Ok(Action::requeue(Duration::from_secs(300)))
}
When using the JSON formatter in tracing-subscriber, the trace_id field is included in structured logs, allowing you to search for all related logs by trace_id in log systems (Loki, CloudWatch, etc.).
Metrics
Metrics are collected by consuming the results of the Controller stream.
Recommended Metrics
| Metric | Type | Description |
|---|---|---|
reconcile_total | Counter | Total reconcile count (with success/failure labels) |
reconcile_duration_seconds | Histogram | Reconcile duration |
reconcile_errors_total | Counter | Error count (with error type labels) |
reconcile_queue_depth | Gauge | Number of items pending in the scheduler |
Collection Pattern
let metrics = ctx.metrics.clone();
Controller::new(api, wc)
.run(reconcile, error_policy, ctx)
.for_each(|result| {
let metrics = metrics.clone();
async move {
match result {
Ok((obj_ref, _action)) => {
metrics.reconcile_success.inc();
}
Err(err) => {
metrics.reconcile_errors.inc();
}
}
}
})
.await;
To measure reconcile duration, measure it directly inside the reconciler function:
async fn reconcile(obj: Arc<MyResource>, ctx: Arc<Context>) -> Result<Action, Error> {
let start = std::time::Instant::now();
let result = reconcile_inner(&obj, &ctx).await;
ctx.metrics.reconcile_duration.observe(start.elapsed().as_secs_f64());
result
}
Exposing Metrics
Expose a /metrics endpoint via a separate HTTP server. Use the prometheus or metrics + metrics-exporter-prometheus crates.

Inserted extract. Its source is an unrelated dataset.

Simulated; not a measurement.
{"formula": "Li8SiO6", "space_group": "P6_3cm", "property": "Pockels effect", "method": {"name": "r²SCAN perturbation theory for χ⁽²⁾, the Raman tensors, the Born charges and the vibrations at Γ, in a clamped cell at 0 K and at low optical frequency", "program": "The DFT code, with our own scripts for combining those by Veithen, Gonze and Ghosez's formula", "known_error": "In our tests on ten bulk crystals with gaps over 1.5 eV in r²SCAN, a main entry was typically 16% from the measured one and 0.6 to 1.3 times it, but three or four times off against films of AlN and GaN, and other entries were rougher."}, "notes": ["r is in Voigt's notation, with x along a and z along c. Symmetry gives the entries that aren't listed, and all change sign in the inverted crystal.", "Each largest value is over all polarisations of the light and directions of the field. The field's sense, which isn't given, is the one that makes r positive, and its parts' signs follow that.", "A field E changes the refractive index n by −n³rE/2.", "The remaining notes are on the crystal's structure and ground state.", "The gap in r²SCAN is typically 20 to 30% too narrow, by our tests."], "structure": {"cell": {"a": 5.389, "c": 10.572}, "sites": [["Li", "4b", "1/3", "2/3", 0], ["Li", "6c", 0.3087, 0, 0.1416], ["Li", "6c", 0.3931, 0, 0.7822], ["Si", "2a", 0, 0, 0.4122], ["O", "2a", 0, 0, 0.2545], ["O", "4b", "1/3", "2/3", 0.1921], ["O", "6c", 0.2887, 0, 0.9587]], "relaxed_in": "r²SCAN", "starting_structure": "a measured one from the Crystallography Open Database"}, "values": {"largest_r_pm_per_V": 1.59, "largest_n3r_pm_per_V": 6.81, "largest_n3r_over_the_permittivity_along_the_field_pm_per_V": 1.01, "of_the_largest_r": {"light_polarised": "along c", "field": "along c", "electrons_part_pm_per_V": 0.44, "ions_part_pm_per_V": 1.15, "clamped_permittivity_along_the_field": 6.76, "vibrations_that_give_most": [{"frequency_cm-1": 345, "part_pm_per_V": 0.55, "kinetic_energy": "64% on O and 26% on Li"}, {"frequency_cm-1": 444, "part_pm_per_V": 0.5, "kinetic_energy": "81% on Li and 15% on O"}, {"frequency_cm-1": 809, "part_pm_per_V": -0.29, "kinetic_energy": "81% on O and 13% on Si"}]}, "r_pm_per_V": {"r33": 1.59, "r13": -0.73, "r51": -0.46}, "electrons_parts_pm_per_V": {"r33": 0.44, "r13": -0.2, "r51": -0.2}, "ions_parts_pm_per_V": {"r33": 1.15, "r13": -0.53, "r51": -0.26}, "refractive_indices_for_light_polarised": {"across c": 1.617, "along c": 1.625}}, "ground_state": {"method": "r²SCAN", "program": "dft", "energy_above_hull_meV_per_atom": 0, "magnetic_order": "none"}, "notes_on_the_results": {"notes": ["The electrons' response keeps r²SCAN's own gap, which is about 5.4 eV on its k-mesh, though a mesh can miss the band edges. The cell is clamped, as above its acoustic resonances, so the part that a piezoelectric strain adds is left out.", "The product n³r is largest for about the same light and field as r.", "The ratio of n³r to the clamped permittivity along the field is largest for about the same light and field as r."]}, "run_times": {"this_property": ["r²SCAN DFPT Raman tensors and χ⁽²⁾ with their ground state (30 atoms, 18 k-points, 32-point k-mesh for the density and further k-points of its own for the field's response): 24 s on 16 vCPUs (AMD EPYC).", "r²SCAN DFPT Γ-point phonons, permittivity and Born charges with their ground state (30 atoms, 75 k-points, further k-points of its own for the field's response): 4.5 min on 4 vCPUs (Intel Xeon Platinum 8488C).", "Together these used 24 vCPU-minutes."]}}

use axum::{routing::get, Router};
use prometheus::TextEncoder;
async fn metrics_handler() -> String {
let encoder = TextEncoder::new();
let metric_families = prometheus::gather();
encoder.encode_to_string(&metric_families).unwrap()
}
let app = Router::new().route("/metrics", get(metrics_handler));
Health check
Expose the controller's readiness and liveness as Kubernetes probes.
Readiness
As discussed in Reflector and Store, the Store is empty on creation and only gets populated when the watcher stream is polled. The readiness probe checks whether the Store has completed its initial list load.

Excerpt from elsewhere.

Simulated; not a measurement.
{"formula": "ScMg4Pd15", "space_group": "P4/mmm", "property": "orbital make-up of the electronic states", "method": {"name": "r²SCAN, with Löwdin's projections of the states", "program": "our DFT code", "known_error": "In our tests on 61 crystals, our DFT code and VASP agreed within 0.05 eV on a centre and 1 point on a share nine times in ten, but another choice of orbitals often changes a share by 10 to 60% of itself, and typically moves a centre by 0.1 eV, or by 0.3 for an early metal's d and 0.7 for a metal's p."}, "notes": ["Our DFT code projects the states on free atoms' orbitals, made orthogonal by Löwdin's method, and our own script averages over energy, so counts and shares are approximate.", "A shell's centre is the mean energy of the middle 80% of its filled states, over all its element's atoms, and its marks are the means around their 10% and 90% points. Its count includes its share of the bonds, so a formally empty shell has one too.", "Energies are from the Fermi level, and states are counted down to −12 eV, or −17 for Sc 3d. A shell may have gaps between its marks, so its centre is a mean and needn't be a level. Weight in a distant band can pull a mark far out, and the centre too.", "Densities of states are of both spins, and are converged to about 5%, except beside narrow peaks and in dips. Those at the Fermi level are averaged over about 0.1 eV, so beside a steep edge they take in its tail.", "The rest of the states lies in shells that aren't named, such as most elements' outer s, or in no orbital, as between the atoms. Most metals' empty p shells aren't projected on, so their neighbours' counts and shares take in part of that weight.", "The d shell of Sc is wide enough to take in part of the neighbours' states, so its weight in the filled states and at the Fermi level can be too high."], "structure": {"cell": {"a": 3.949, "c": 19.638}, "sites": [["Sc", "1a", 0, 0, 0], ["Mg", "2g", 0, 0, 0.202], ["Mg", "2g", 0, 0, 0.4003], ["Pd", "1c", 0.5, 0.5, 0], ["Pd", "2e", 0, 0.5, 0.5], ["Pd", "2h", 0.5, 0.5, 0.2014], ["Pd", "2h", 0.5, 0.5, 0.401], ["Pd", "4i", 0, 0.5, 0.1015], ["Pd", "4i", 0, 0.5, 0.3012]], "relaxed_in": "r²SCAN", "starting_structure": "a calculated one from the Alexandria database"}, "values": {"filled_shells": {"Sc 3d": {"electrons_per_atom": 1.7, "centre_eV": -2.65, "lower_mark_eV": -4.5, "upper_mark_eV": -0.6}, "Pd 4d": {"electrons_per_atom": 9.4, "centre_eV": -2.6, "lower_mark_eV": -4.3, "upper_mark_eV": -0.8}}, "states_at_the_fermi_level_per_eV_per_atom": 0.88, "mean_states_per_eV_per_atom_in_ranges_from_the_fermi_level": {"−1.5 to 0 eV": 1.27, "−0.3 to 0 eV": 1.07, "0 to 0.3 eV": 0.66, "0 to 1.5 eV": 0.29}, "shares_at_the_fermi_level_percent": {"Pd 4d": 78, "Sc 3d": 3, "the rest": 19}, "states_at_the_fermi_level_per_eV_per_atom_of_its_element": {"Sc 3d": 0.51, "Pd 4d": 0.92}}, "ground_state": {"method": "r²SCAN", "program": "our DFT code", "energy_above_hull_meV_per_atom": 8, "magnetic_order": "none"}, "notes_on_the_results": {"notes": ["Within 1.5 eV of the Fermi level the density of states, per eV and atom and averaged over about 0.1 eV, is highest (2.40) at the lower end of that range. Within 1.5 eV of the Fermi level it is lowest (0.13) at the upper end of that range."]}, "run_times": {"this_property": ["Our DFT code, r²SCAN single point with density of states (20 atoms, 243 k-points, 1,156-point k-mesh for the density of states): 81 s on 16 vCPUs (Intel Xeon)."]}}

let (reader, writer) = reflector::store();
// Pass the reader to the health server
let health_reader = reader.clone();
tokio::spawn(async move {
let app = Router::new()
.route("/readyz", get(move || async move {
match health_reader.wait_until_ready().await {
Ok(()) => (StatusCode::OK, "ready"),
Err(_) => (StatusCode::SERVICE_UNAVAILABLE, "not ready"),
}
}));
let listener = tokio::net::TcpListener::bind("0.0.0.0:8080").await.unwrap();
axum::serve(listener, app).await.unwrap();
});
Liveness
Checks whether the reconcile loop is alive. Track the last successful reconcile time, and consider it unhealthy if a certain duration is exceeded.

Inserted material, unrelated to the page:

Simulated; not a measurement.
{"formula": "K3Sc(PO4)2", "space_group": "P-3", "property": "band gap under pressure", "method": {"name": "r²SCAN, from cells of slightly less and more volume with the shape and atoms relaxed, at 0 K", "program": "dft", "known_error": "In our tests of r²SCAN on nine mostly stiff crystals without moments, the gap's dE/d ln V was on average 1.0 eV from the measured one and its dE/dP 7 meV per GPa, though a soft crystal's error per GPa can be many times that."}, "notes": ["The remaining notes are on the crystal's structure and ground state.", "The gap in r²SCAN is typically 20 to 30% too narrow, by our tests."], "values": {"gap_slope_with_pressure_meV_per_GPa": 30.3, "gap_slope_with_log_volume_eV": -1.8, "least_direct_gap_slope_with_log_volume_eV": -2.07, "hydrostatic_bulk_modulus_GPa": 59.3}, "structure": {"cell": {"a": 9.456, "c": 7.57}, "sites": [["K", "1a", 0, 0, 0], ["K", "2d", "1/3", "2/3", 0.0074], ["K", "6g", 0.0018, 0.3345, 0.2561], ["Sc", "1b", 0, 0, 0.5], ["Sc", "2d", "1/3", "2/3", 0.5321], ["P", "6g", 0.0119, 0.672, 0.273], ["O", "6g", 0.0069, 0.1832, 0.6603], ["O", "6g", 0.0657, 0.6996, 0.082], ["O", "6g", 0.1444, 0.6624, 0.3861], ["O", "6g", 0.1535, 0.4878, 0.7017]], "relaxed_in": "r²SCAN", "starting_structure": "a measured one from the Crystallography Open Database"}, "ground_state": {"method": "r²SCAN", "program": "dft", "energy_above_hull_meV_per_atom": 0, "band_gap_eV": 4.97, "magnetic_order": "none"}, "notes_on_the_results": {"notes": ["With 2% less and more volume (steps of 0.02 in ln V), and the shape and atoms relaxed, the pressure changes by +1.24 and −1.13 GPa, which is a bulk modulus of 59.3 GPa. Each 1% of volume changes a by 0.15% and c by 0.70%.", "The r²SCAN gap changes by +35 meV when squeezed and by −37 meV when stretched, so dE/d ln V is −1.80 eV and dE/dP is 30.3 meV per GPa.", "The least direct gap changes by +40 meV when squeezed and by −42 meV when stretched, so its dE/d ln V is −2.07 eV and its dE/dP is 35.0 meV per GPa."]}, "run_times": {"this_property": ["r²SCAN relaxation in a fixed cell, 5 runs (42 atoms, 80 k-points): from 15 s (3 steps) to 41 s (6 steps) on 16 vCPUs (AMD EPYC), summing to 2.3 min.", "r²SCAN single point with band energies, 3 runs (42 atoms, 18 k-points, bands at 27 k-points): 13 to 18 s each on 16 vCPUs (AMD EPYC), summing to 47 s.", "Together these used 49 vCPU-minutes."]}}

use std::sync::atomic::{AtomicI64, Ordering};
struct Context {
client: Client,
last_reconcile: AtomicI64, // Unix timestamp
}
async fn reconcile(obj: Arc<MyResource>, ctx: Arc<Context>) -> Result<Action, Error> {
// reconcile logic...
ctx.last_reconcile.store(
jiff::Timestamp::now().as_second(),
Ordering::Relaxed,
);
Ok(Action::requeue(Duration::from_secs(300)))
}
The liveness endpoint returns 503 if the time elapsed since the last reconcile exceeds the threshold.
Execution Structure
Run the health server and metrics server alongside the Controller:
// health + metrics server
tokio::spawn(health_and_metrics_server(reader.clone()));
// Run the Controller
Controller::new(api, wc)
.run(reconcile, error_policy, ctx)
.for_each(|res| async move {
match res {
Ok(o) => tracing::info!("reconciled {:?}", o),
Err(e) => tracing::error!("reconcile error: {:?}", e),
}
})
.await;
The typical pattern is to run the HTTP server as a separate task using tokio::spawn, while the Controller runs on the main task.